In the entries that follow, copy exactly each line from the first through the line with "per atom | - |".
Given data section start
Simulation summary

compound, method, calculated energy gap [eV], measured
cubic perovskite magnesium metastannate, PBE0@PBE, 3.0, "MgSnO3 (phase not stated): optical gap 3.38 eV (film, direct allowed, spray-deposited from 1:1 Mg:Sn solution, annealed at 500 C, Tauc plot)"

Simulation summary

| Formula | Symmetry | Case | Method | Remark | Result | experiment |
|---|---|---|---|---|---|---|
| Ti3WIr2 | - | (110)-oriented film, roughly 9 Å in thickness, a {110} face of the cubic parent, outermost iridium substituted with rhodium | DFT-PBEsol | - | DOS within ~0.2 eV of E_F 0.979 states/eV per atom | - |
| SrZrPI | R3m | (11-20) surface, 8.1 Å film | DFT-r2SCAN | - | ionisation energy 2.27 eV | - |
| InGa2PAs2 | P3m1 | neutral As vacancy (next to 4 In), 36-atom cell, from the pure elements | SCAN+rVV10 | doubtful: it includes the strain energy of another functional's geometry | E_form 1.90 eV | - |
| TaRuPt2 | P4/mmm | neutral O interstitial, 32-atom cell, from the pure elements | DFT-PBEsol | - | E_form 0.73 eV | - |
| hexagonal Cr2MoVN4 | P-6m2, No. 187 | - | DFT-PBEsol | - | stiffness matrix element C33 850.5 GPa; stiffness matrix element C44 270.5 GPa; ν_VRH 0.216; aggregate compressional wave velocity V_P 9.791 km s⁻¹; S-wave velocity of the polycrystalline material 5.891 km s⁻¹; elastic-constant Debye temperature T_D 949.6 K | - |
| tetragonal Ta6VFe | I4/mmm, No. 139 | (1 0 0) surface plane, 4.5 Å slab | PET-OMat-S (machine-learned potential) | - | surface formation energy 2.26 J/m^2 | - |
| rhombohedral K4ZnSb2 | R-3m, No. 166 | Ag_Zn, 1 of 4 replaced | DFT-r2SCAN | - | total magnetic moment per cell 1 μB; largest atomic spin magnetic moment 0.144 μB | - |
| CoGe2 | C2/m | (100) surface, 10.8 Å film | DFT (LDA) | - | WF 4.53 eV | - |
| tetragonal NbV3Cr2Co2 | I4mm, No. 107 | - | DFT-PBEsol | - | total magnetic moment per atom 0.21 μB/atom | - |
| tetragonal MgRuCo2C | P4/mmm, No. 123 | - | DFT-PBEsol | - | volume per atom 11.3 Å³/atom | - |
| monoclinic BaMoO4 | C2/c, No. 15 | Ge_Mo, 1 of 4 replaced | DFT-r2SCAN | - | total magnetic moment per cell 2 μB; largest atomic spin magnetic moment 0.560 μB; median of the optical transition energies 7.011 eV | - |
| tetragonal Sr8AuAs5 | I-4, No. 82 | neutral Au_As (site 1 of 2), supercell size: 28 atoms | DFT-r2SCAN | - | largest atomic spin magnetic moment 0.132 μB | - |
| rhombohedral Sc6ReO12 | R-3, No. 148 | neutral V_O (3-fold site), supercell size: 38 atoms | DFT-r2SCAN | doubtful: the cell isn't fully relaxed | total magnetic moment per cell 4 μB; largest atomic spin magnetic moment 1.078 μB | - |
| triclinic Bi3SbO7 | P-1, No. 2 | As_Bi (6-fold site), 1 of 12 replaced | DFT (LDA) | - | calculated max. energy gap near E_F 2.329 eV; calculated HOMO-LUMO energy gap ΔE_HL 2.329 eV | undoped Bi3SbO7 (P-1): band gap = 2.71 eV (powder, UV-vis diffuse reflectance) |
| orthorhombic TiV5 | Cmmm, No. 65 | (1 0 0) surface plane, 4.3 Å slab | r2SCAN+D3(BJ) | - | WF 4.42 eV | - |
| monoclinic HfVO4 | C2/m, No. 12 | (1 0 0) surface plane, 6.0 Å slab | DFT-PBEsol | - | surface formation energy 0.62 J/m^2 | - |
Given data section end
■ Result for this exercise ■
Simulation summary

compound, method, calculated energy gap [eV], measured
cubic perovskite magnesium metastannate, PBE0@PBE, 3.0, "MgSnO3 (phase not stated): optical gap 3.38 eV (film, direct allowed, spray-deposited from 1:1 Mg:Sn solution, annealed at 500 C, Tauc plot)"

Simulation summary

| Formula | Symmetry | Case | Method | Remark | Result | experiment |
|---|---|---|---|---|---|---|
| Ti3WIr2 | - | (110)-oriented film, roughly 9 Å in thickness, a {110} face of the cubic parent, outermost iridium substituted with rhodium | DFT-PBEsol | - | DOS within ~0.2 eV of E_F 0.979 states/eV per atom | - |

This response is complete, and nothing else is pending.